Memorandum of Convention, by Mr. Harry N. Howard, Adviser to the United States Delegation to the United Nations

secret

Following our conversations on Friday and Saturday, May 13 and 14,1 and my telephone conversation with Mr. Campbell last evening,2 I spoke with Mr. Shtylla this morning about American-Albanian relations. I said that the Department of State had reached no ultimate decisions in the matter and that there would be no reason why Mr. Shtylla should delay his departure for Paris. I further remarked that the position of the United States in the matter of Albania’s treaty obligations remained as it had been in 1946, but that there were additional political elements which had since entered into the situation. On Mr. Shtylla’s inquiry, I remarked that these involved Albanian assistance to the Greek guerrillas, as established by the U.N. Commission of Investigation in 1947 and by UNSCOB in 1948–1949. In turn this situation involved Albania’s relations with the UN. Mr. Shtylla made no particular comment as to the Greek guerrillas, but he did indicate that Albania’s attitude toward the UN was well known.
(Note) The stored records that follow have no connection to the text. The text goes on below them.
We ran PBEsol on B1 strontium sulphide (-0.8% axial strain in the [111] direction) and found that its strain energy per atom is 0.370 meV/atom and its axial stress under uniaxial loading (tensile positive) is -0.533 GPa.
When MgCdS2 (space group P3m1, #156) (-1% axial strain in the [1-100] direction) is calculated with r2SCAN, the strain energy per atom is 0.432 meV/atom and the axial stress under uniaxial loading (tensile positive) is -0.514 GPa.
When CdGaSbSe (space group R3m, #160) (biaxial ε∥ = -3%, (0001) plane) is calculated with PBEsol, the strain energy per atom is 19.29 meV/atom and the average in-plane stress (tensile positive) is -3.384 GPa.
When CdCN2 (cadmium cyanamide) (space group R-3m, #166) (+2.4% shear deformation between [11-20] and [1-100]) is calculated with r²SCAN+D3(BJ), the strain energy per atom is 0.717 meV/atom and the shear stress is 0.733 GPa.
When Ga2TaAsO8 (space group Cmmm, #65) (biaxial ε∥ = -2.4%, (010) plane) is calculated with PBEsol, the strain energy per atom is 23.45 meV/atom and the average in-plane stress (tensile positive) is -16.02 GPa.
We ran r2SCAN on low-pressure magnesium boron nitride (-3% biaxial strain parallel to (0001), zero out-of-plane strain) and found that its strain energy per atom is 20.35 meV/atom and its average in-plane stress (tensile positive) is -9.199 GPa.
When BeZnSe2 (space group P-4m2, #115) (-1% axial strain in the [001] direction) is calculated with PBEsol, the strain energy per atom is 0.489 meV/atom and the axial stress under uniaxial loading (tensile positive) is -0.695 GPa.
When CdZnS2 (space group R3m) (-0.8% uniaxial strain along [0001]) is calculated with AM05, the strain energy per atom is 0.388 meV/atom and the axial stress under uniaxial loading (tensile positive) is -0.720 GPa.
We ran AM05 on NaLiCdO2 (space group P3m1, #156) (biaxial ε∥ = +1.5%, (11-20) plane) and found that its strain energy per atom is 2.069 meV/atom and its average in-plane stress (tensile positive) is 1.712 GPa.
When ScInN2 (space group R-3m, #166) (+2.4% biaxial strain parallel to (0001), zero out-of-plane strain) is calculated with r2SCAN, the strain energy per atom is 20.11 meV/atom and the average in-plane stress (tensile positive) is 10.94 GPa.
We ran HSE06 on RuAl2 (space group I4/mmm, #139) (-2.25% [110] uniaxial strain, lateral dimensions fixed) and found that its strain energy per atom is 8.577 meV/atom and its axial stress under uniaxial loading (tensile positive) is -9.213 GPa.
We ran PET-OMat-S (machine-learned potential) on B19 WIr (biaxial ε∥ = +0.75%, (100) plane) and found that its strain energy per atom is 3.067 meV/atom and its average in-plane stress (tensile positive) is 4.363 GPa.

Albania had long since applied for membership in the UN. The conversation closed with my remark that if the Albanian Government had some views which it desired to present concerning these matters, the Department would be willing to consider them.

[Harry N. Howard]
  1. For Campbell’s record of the conversation with Shtylla on May 14, see p. 299; regarding Howard’s conversation with Shtylla on May 13, see footnote 3 to the Campbell memorandum.
  2. Regarding the telephone conversation under reference, see footnote 2 to Hickerson’s memorandum to Rusk, p. 303.